E.M. Forster was born 1 January 1879, and died 7 June 1970
E.M. Forster: 11 Quotes
- It isn’t possible to love and part. You will wish that it was. You can transmute love, ignore it, muddle it, but you can never pull it out of you. I know by experience that the poets are right: love is eternal.
- I suggest that the only books that influence us are those for which we are ready, and which have gone a little further down our particular path than we have yet gone ourselves.
- You confuse what’s important with what’s impressive.
- We must be willing to let go of the life we have planned, so as to have the life that is waiting for us.
- When I think of what life is, and how seldom love is answered by love; it is one of the moments for which the world was made.
- Works of art, in my opinion, are the only objects in the material universe to possess internal order, and that is why, though I don’t believe that only art matters, I do believe in Art for Art’s sake.
- One always tends to overpraise a long book, because one has got through it.
- What is wonderful about great literature is that it transforms the man who reads it towards the condition of the man who wrote.
- Books have to be read (worse luck it takes so long a time). It is the only way of discovering what they contain. A few savage tribes eat them, but reading is the only method of assimilation revealed to the West.
- But Jane Austen is so different. She is my favourite author! I read and reread, the mouth open and the mind closed. Shut up in measureless content, I greet her by the name of most kind hostess, while criticism slumbers.
- I have almost completed a long novel, but it is unpublishable until my death and England’s.

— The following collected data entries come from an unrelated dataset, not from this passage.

Si₂CN₄(100)/ScAlN₂(110) [wurtzite (10-10)] heterointerface; r2SCAN+rVV10 with HSE06 band edges; VBO (Si₂CN₄ relative to ScAlN₂) -0.817 eV; CBO (Si₂CN₄ relative to ScAlN₂) 0.742 eV
I-4 Cu2ZnSnS4(001) on Cmcm La3TaO7(100); r2SCAN+rVV10 with HSE06 band edges; VBO (Cu₂ZnSnS₄ relative to La₃TaO₇) 1.89 eV; CBO (Cu₂ZnSnS₄ relative to La₃TaO₇) -1.71 eV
non-crystalline HfO2 with 6.7 surface OH groups per square nanometer, inhibitor layer of ethanethiol (bound by EtSH + OH* → C2H5S* + H2O), A = 1.19 nm² per cell by r2SCAN+rVV10 (remark: this method missed its lab check on layers' densities and losses; one patch of a glass that a learned potential made) => saturation coverage (until sites run out or further molecules gain over 0.5 eV less than the first) 3.3 molecules per nm²
methylated amorphous SiO2 (a model of SiOCH), with 2.8 Si-CH3 and 1.4 OH per nm², inhibitor layer of (3-aminopropyl)triethoxysilane (bound by APTES + H* → SiC7H18NO2* + C2H6O), 1.45 nm² cell by r2SCAN+rVV10 (remark: this method missed its lab check on layers' densities and losses; another form might fill its gaps; one patch of a glass that a learned potential made; the slab may have a lower form; this layer may not form) => saturation coverage (until sites run out or further molecules gain over 0.6 eV less than the first) 0.7 molecules per nm²
non-crystalline Al2O3 with 7.2 surface OH groups per square nanometer, inhibitor layer of (dimethylamino)trimethylsilane (bound by SiMe3(NMe2) + H* → SiC3H9* + C2H7N), A = 1.11 nm² per cell by r2SCAN+rVV10 (remark: this method missed its lab check on layers' densities and losses; one patch of a glass that a learned potential made; the slab has a lower form) => saturation coverage (until sites run out or further molecules gain over 0.5 eV less than the first) 2.7 molecules per nm²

Simulation summary

r2SCAN+rVV10 run on In2CuAsTe2 (I-4m2), (116) surface plane, Te termination above CuIn2As, from the bulk band edges finished: E_vac − E_CBM = 4.6 eV
r²SCAN run on Cu0.25Zn0.75WO4 (P2/c), substitutionally disordered alloy finished: average magnitude of the local Cu spin moment (atomic spheres) = 0.70 Bohr magnetons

First-principles data

Formula; Symmetry; Case; Method; Mean lattice thermal conductivity at 300 K by the Boltzmann equation in a learned potential [W/(m K)]; Lattice thermal conductivity in its best direction at 300 K by the Boltzmann equation in a learned potential [W/(m K)]; Lattice thermal conductivity in its worst direction at 300 K by the Boltzmann equation in a learned potential [W/(m K)]; Ratio of the best direction's lattice thermal conductivity to the worst's at 300 K by the Boltzmann equation in a learned potential; Mean lattice thermal conductivity with one isotope of each element at 300 K by the Boltzmann equation in a learned potential [W/(m K)]; Mean width of the phonons, as a share of their frequency, at 300 K by the Boltzmann equation in a learned potential [%]
BaMg2Bi2; P-3m1, #164; temperature: 300; Boltzmann equation in PET-MAD, on a structure that the potential relaxed and DFT didn't; 4.96; 5.00; 4.93; 1.01; 5.00; 0.9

Forster was an English novelist, short story writer, essayist and librettist. He is known best for his ironic and well-plotted novels examining class difference and hypocrisy in early 20th-century British society. Forster’s humanistic impulse toward understanding and sympathy may be aptly summed up in the epigraph to his 1910 novel Howards End: “Only connect … “. His 1908 novel, A Room with a View, is his most optimistic work, while A Passage to India brought him his greatest success.